It would be an injustice to this season, to not discuss the incredible cinematographic work of Ava Berkofsky. Insecure has always captured Black skin incredibly in the scenic and iconic backdrop of LA. It’s vibrant aesthetic and striking imagery is just as characteristic to the show as it’s very own characters. The shots of Nipsey Hussle’s and Kobe and Gianna Bryant’s murals in LA ensure to pay tribute to the late icons of the city. As the show blossoms into a league of its own, the calibre of cinematography closely follows. And in season 4, the quality of storytelling paired up with the quality of cinematography. However, television and film has historically only accounted for the lighting of white skin. In the 1940s, Kodak would test the colour accuracy of their film against images of white women, and white women only . It wasn’t till the 70s, when Kodak began improving the appearance of brown tones on camera.

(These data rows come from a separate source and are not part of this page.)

Computed values

Crystal  Symmetry  System  Functional  Remark  Result  experiment
Rb3LuGe3O9  P1  -  HSE06, on the structure from r²SCAN  -  optical dielectric constant ε_∞ calculated with HSE06 2.73  -
RhBe3  Pmmn  -  PBEsol  -  D_calc 5.85 g/cm3; electronic density of states at the Fermi level N(E_F) 0.31 per eV per atom  -
CaIn2S4  P-3m1  -  LDA  -  E_f -1.03 eV atom⁻¹  -
Hf2NbN3  R3m  -  r²SCAN  -  E_f -1.68 eV atom⁻¹  -
Cs2Na2BeP2  R-3m  gap: HSE06, wavelength: 589, thickness: 500  r²SCAN with independent particles and HSE06's gap, where absorption reaches 1 per μm  -  photon energy at α = 1 × 10⁴ cm⁻¹ 2.16 eV  -
KSnP  P3m1  -  r²SCAN+rVV10  -  total magnetic moment per atom 0.00 Bohr magnetons per atom  -
clinopyroxene MgGeO3  -  -  HSE06  -  theoretical band gap 4.61 eV  MgGeO3 (Pbca): optical gap = 5.68 eV (polycrystal, 295 K, diffuse reflectance)
EuTe2  I4/mcm  -  r²SCAN+rVV10  the magnetic order is undecided  total magnetic moment per atom 0.00 Bohr magnetons per atom  -
InAlSb2  P-4m2  -  r²SCAN+rVV10  -  D_calc 5.04 g/cm3; E_hull (compound itself excluded from the hull) 8 meV atom⁻¹; E_coh 3.21 eV atom⁻¹  -
B6Bi  Pm-3m  -  r²SCAN  -  mean atomic volume 10.7 Å³/atom  -
PdTeI  P42/mmc  -  r²SCAN+rVV10  -  E_f -0.35 eV atom⁻¹  -
MgBe2N2  P-3m1  temperature: 300, carriers: holes, doping: 19  r²SCAN's bands with HSE06's correction to the gap (with spin-orbit coupling)  -  theoretical band gap with SOC 5.41 eV  -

Berkofsky’s lens captures Black bodies beautifully, as they should be. One of the staples of her direction, is the iconic stand off-esque shots whereby two characters face each other either side of the frame. These shots have been familiar to the show since its infancy, and they serve almost as a way of both foregrounding the trajectory of the relationship. In many ways, the shot of Issa and Lawrence stood against the neon lights in episode 4 foreshadowed their fate. Lawrence being illuminated by the red iridescent glow, almost symbolic of danger; whilst Issa is surrounded with this almost angelic soft blue glow, gazing up at Lawrence, unbeknownst to what awaits her.
The few moments that may have let this season down is the soap operatic bombshell of Condola’s pregnancy, a moment that was almost predictable. I suspected Lawrence had cheated – but the actuality was a lot worse. It reminded me of the heart breaking montage in the season 2 finale, when Issa imagines her future with Lawrence. Engagement, marriage and having their first child, together. Now that that’s been taken away from her, her perceived future with Lawrence is deeply fragmented. Leaving Issa well and truly lost. Equally, the narrative of Tiffany’s post-partum depression was almost thrown into the final episode to add elevated tension to the final episode. Subtle hints were dropped to Tiffany’s struggles in previous episodes – but this narrative twist felt out of place.
Insecure’s season 4 was an real journey; an emotional journey into the constraints and rewards in the pursuit of desire. Contrary to the endings of previous seasons, season 4 is the first where we see the characters regress against progress made. The reason we invest so deeply in characters we admire is because we want to see them grow, or at least on the cusp of growth. It’s an uncomfortable viewing experience when we don’t see this. But perhaps this is exactly why Insecure is so brilliant, it’s unapologetically real. The main characters are written to be incredibly multifaceted, so much so that you have to remind yourself they’re not real people. The penultimate scene of Issa smoking a spliff as the sun sets behind her gives us a glimpse of hope for her future. Maybe season 5 will see Issa grow into her own as an independent woman, or maybe she’ll resume her old habits. Either way, time will tell.